The Thomson Reuters/PayNet Small Business Lending Index, which measures the overall volume of financing to U.S. small businesses, rose 2 percent in July from a year earlier, PayNet said.

Business borrowing remains at historically low levels as high unemployment keeps down consumer demand and firms delay making new capital investments, said William Phelan, PayNet's president and founder.

"We've stalled or are stalling as an economy," Phelan said in an interview. While lenders are willing to extend credit, businesses don't want to borrow, he said: "Loan demand is very weak."

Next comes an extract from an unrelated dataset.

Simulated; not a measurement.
{"formula": "CsCd4P3", "space_group": "P4/mmm", "property": "relaxed structure and formation energy", "method": {"name": "r²SCAN+rVV10", "program": "dft"}, "notes": ["A learned potential took the relaxation's first steps, and DFT finished it. No distortion of lower symmetry was looked for, except any that an order of spins or orbitals brings, so the crystal may be unstable against one.", "The hull is built from a list of measured and predicted phases of these elements, in the same method. Most of those were relaxed by a learned potential and then loosely by DFT, which in a few left the potential's cell as it was.", "A label such as P1 counts that element's sites, in the structure's order.", "The formation energy is relative to bcc Cs, hcp Cd and black P (measured enthalpies usually start from red P or else from white P, which lies higher)."], "caution": "Some of these results are doubtful; see the notes after them.", "structure": {"cell": {"a": 4.41, "c": 10.55}, "sites": [["Cs", "1a", 0, 0, 0], ["Cd", "4i", 0, 0.5, 0.3379], ["P", "1b", 0, 0, 0.5], ["P", "2h", 0.5, 0.5, 0.205]], "relaxed_in": "r²SCAN+rVV10", "before_relaxation": {"source": "a calculated one, made by putting other elements into a structure from the Materials Project or the Crystallography Open Database and relaxing it with the learned potential PET-OMat", "space_group": "P4/mmm", "cell": {"a": 4.489, "c": 10.738}, "sites": [["Cs", "1a", 0, 0, 0], ["Cd", "4i", 0, 0.5, 0.3413], ["P", "1b", 0, 0, 0.5], ["P", "2h", 0.5, 0.5, 0.2116]]}}, "values": {"formation_energy_eV_per_atom": -0.291, "energy_above_hull_meV_per_atom": 4, "cohesive_energy_eV_per_atom": 2.38, "band_gap_eV": 0.79, "gap_is_direct": true, "least_direct_gap_eV": 0.79, "density_g_per_cm3": 5.47, "volume_Å3_per_atom": 25.65, "magnetic_order": "none", "dimensions_of_bonding": 3, "is_polar": false, "nearest_neighbours_Å": {"Cd–P": 2.61, "Cs–P": 3.8}, "neighbours": {"Cs": "8 P at 3.80 Å [CsP₈ cube]", "Cd": "4 P (2 at 2.61 and 2 at 2.79 Å) and 4 Cd at 3.12 Å [CdP₄ tetrahedron, angles 104 to 115°]", "P1": "8 Cd at 2.79 Å", "P2": "4 Cd at 2.61 Å and 4 Cs at 3.80 Å"}, "lowest_mixture_of_other_formulas": [{"formula": "Cs2Cd5P4", "space_group": "Cmcm", "share_of_atoms": 0.688, "formation_energy_eV_per_atom": -0.373, "structure_is_by_analogy": true}, {"formula": "Cd3P2", "space_group": "P4_2/nmc", "share_of_atoms": 0.312, "formation_energy_eV_per_atom": -0.123, "structure_is_from": "the Materials Project"}], "energy_above_that_mixture_meV_per_atom": 4}, "notes_on_the_results": {"notes": ["Through its 4 P, Cd shares edges with 5 Cd, and corners with 10 Cd (Cd–P–Cd 104 to 180°). That count leaves out Cs.", "Another structure of this formula, one built by analogy with a form of KCd₄P₃, in space group R-3m, lies 1 meV per atom above the crystal, which counts as a tie, and has nearly the same volume.", "The relaxed crystal is itself among the listed phases, one built by analogy with a form of CsCd₄As₃.", "No moments survive from a start with parallel spins.", "The band gap is direct, at Γ.", "At its size, the gap in r²SCAN+rVV10 is typically 20 to 40% too narrow, by our tests, and can be under half the real one."], "on_the_method": {"known_error": "On compounds with a large volume per atom in our tests, it missed measured formation enthalpies by 0.06 eV per atom and volumes by 1.7% on average. Its competing phases and elements may have used any of our builds. Put on one zero, their energies agreed within 0.13 meV per atom in nine of ten, but about one magnetic run in fifty ended in another state."}}, "run_times": {"relaxation_and_ground_state": ["The learned potential PET-MAD, first guess at the structure, which DFT may not use (8 atoms): 13 s on 4 vCPUs (AMD EPYC).", "r²SCAN+rVV10 single point, 3 runs (8 atoms): from 7 s (256 k-points) to 20 s (196 k-points) on 4 vCPUs (Intel Xeon), summing to 38 s.", "r²SCAN+rVV10 relaxation (8 atoms, 100 k-points, 5 steps): 15 s on 4 vCPUs (Intel Xeon 6975P-C).", "r²SCAN+rVV10 single point with band energies, 2 runs (8 atoms, 100 k-points): 8 s (bands at 4 k-points) and 16 s (bands at 72 k-points) on 4 vCPUs (Intel Xeon).", "Together these used 6.0 vCPU-minutes."]}}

Data released on Tuesday showed U.S. consumer confidence edged up in August and home prices gained more than expected, providing a bit of respite for investors worried recovery from the worst recession in decades is faltering.

But the outlook remains grim, with the government's key monthly jobs report expected on Friday to show the economy shed 100,000 jobs in August and unemployment rose to 9.6 percent.

Still, separate PayNet data showed that fewer companies are falling behind on existing loan repayments, suggesting the economy is not in imminent danger of falling back into recession, Phelan said.

"I'd be much more bearish if we weren't seeing delinquencies improving," Phelan said.

Accounts in moderate delinquency, or those behind by 30 days or more, fell in July to 2.98 percent from 3.06 percent in June, PayNet said on Wednesday.

Accounts 90 days or more behind in payment, or in severe delinquency, fell to 0.90 percent in July from 1.01 percent in June.

Accounts behind 180 days or more, or in default and unlikely to ever get paid, fell to 0.85 percent of total receivables in July, from 0.89 percent in June, according to PayNet, which provides risk-management tools to the commercial lending industry.

The Thomson Reuters/PayNet small business lending index is correlated to developments in the overall economy, with changes in the index preceding changes in the overall U.S. economy by two to five months.

PayNet collects real-time loan information, such as originations and delinquencies, from more than 200 leading U.S. capital equipment lenders.